*What you need to do*.
When you reach the entries, transcribe each one exactly.

Stored items
LDA gives S3Ti (P2_1/m) a volume of 17.2 Å³ per atom. Experimentally, S3Ti (P21/m) has a volume of 18.12 Å³/atom (293 K, diffraction).

GGA-PBE gives SnS2 (I-42d) a volume of 30.9 Å³ per atom.

GGA-PBE predicts that beta-TaNO (P21/c) has a volume of 10.7 Å³ per atom. Experimentally, TaNO (P21/c) has a volume of 10.76 Å³/atom (diffraction).

GGA-PBE predicts that LiCoF4 (P21/c) (remark: not the ground state) has a volume of 11.3 Å³ per atom. Experiment gives LiCoF4 (P21/c) a volume of 10.65 Å³/atom (diffraction).

GGA-PBEsol predicts that CsKSe3 (Cm) has a volume of 32.8 Å³ per atom.

PET-MAD-S 1.6 (machine-learned potential) gives Ga2InSb3 (P3m1) a volume of 30.9 Å³ per atom.

PET-OMat-S (machine-learned potential) predicts that YAl3N4 (Cmmm) has a volume of 10.1 Å³ per atom.

GGA-PBE gives ordered Ta0.5Nb0.5W (C2/c) a volume of 17.0 Å³ per atom.

MACE-MPA-0 (machine-learned potential) predicts that ordered PbSe0.25S0.75 (Pm-3m) has a volume of 28.1 Å³ per atom.

LDA predicts that galena (PbS) (Fm-3m) has a volume of 24.5 Å³ per atom. As measured, PbS (Fm-3m) has a volume of 25.98 Å³/atom (200 K, diffraction).

PET-MAD-S 1.6 (machine-learned potential) gives Pt3Sc2Si2 (Pbam) a volume of 16.1 Å³ per atom. When it is measured, the volume is 15.87 Å³/atom (298 K, diffraction).

MACE-MPA-0 (machine-learned potential) gives FeNi3 (I4/mmm) a volume of 11.2 Å³ per atom. Experimentally, FeNi3 (Pm-3m) has a volume of 11.14 Å³/atom (diffraction).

*Response to the task*.
LDA gives S3Ti (P2_1/m) a volume of 17.2 Å³ per atom. Experimentally, S3Ti (P21/m) has a volume of 18.12 Å³/atom (293 K, diffraction).

GGA-PBE gives SnS2 (I-42d) a volume of 30.9 Å³ per atom.

GGA-PBE predicts that beta-TaNO (P21/c) has a volume of 10.7 Å³ per atom. Experimentally, TaNO (P21/c) has a volume of 10.76 Å³/atom (diffraction).

GGA-PBE predicts that LiCoF4 (P21/c) (remark: not the ground state) has a volume of 11.3 Å³ per atom. Experiment gives LiCoF4 (P21/c) a volume of 10.65 Å³/atom (diffraction).

GGA-PBEsol predicts that CsKSe3 (Cm) has a volume of 32.8 Å³ per atom.

PET-MAD-S 1.6 (machine-learned potential) gives Ga2InSb3 (P3m1) a volume of 30.9 Å³ per atom.

PET-OMat-S (machine-learned potential) predicts that YAl3N4 (Cmmm) has a volume of 10.1 Å³ per atom.

GGA-PBE gives ordered Ta0.5Nb0.5W (C2/c) a volume of 17.0 Å³ per atom.

MACE-MPA-0 (machine-learned potential) predicts that ordered PbSe0.25S0.75 (Pm-3m) has a volume of 28.1 Å³ per atom.

LDA predicts that galena (PbS) (Fm-3m) has a volume of 24.5 Å³ per atom. As measured, PbS (Fm-3m) has a volume of 25.98 Å³/atom (200 K, diffraction).

PET-MAD-S 1.6 (machine-learned potential) gives Pt3Sc2Si2 (Pbam) a volume of 16.1 Å³ per atom. When it is measured, the volume is 15.87 Å³/atom (298 K, diffraction).

MACE-MPA-0 (machine-learned potential) gives FeNi3 (I4/mmm) a volume of 11.2 Å³ per atom. Experimentally, FeNi3 (Pm-3m) has a volume of 11.14 Å³/atom (diffraction).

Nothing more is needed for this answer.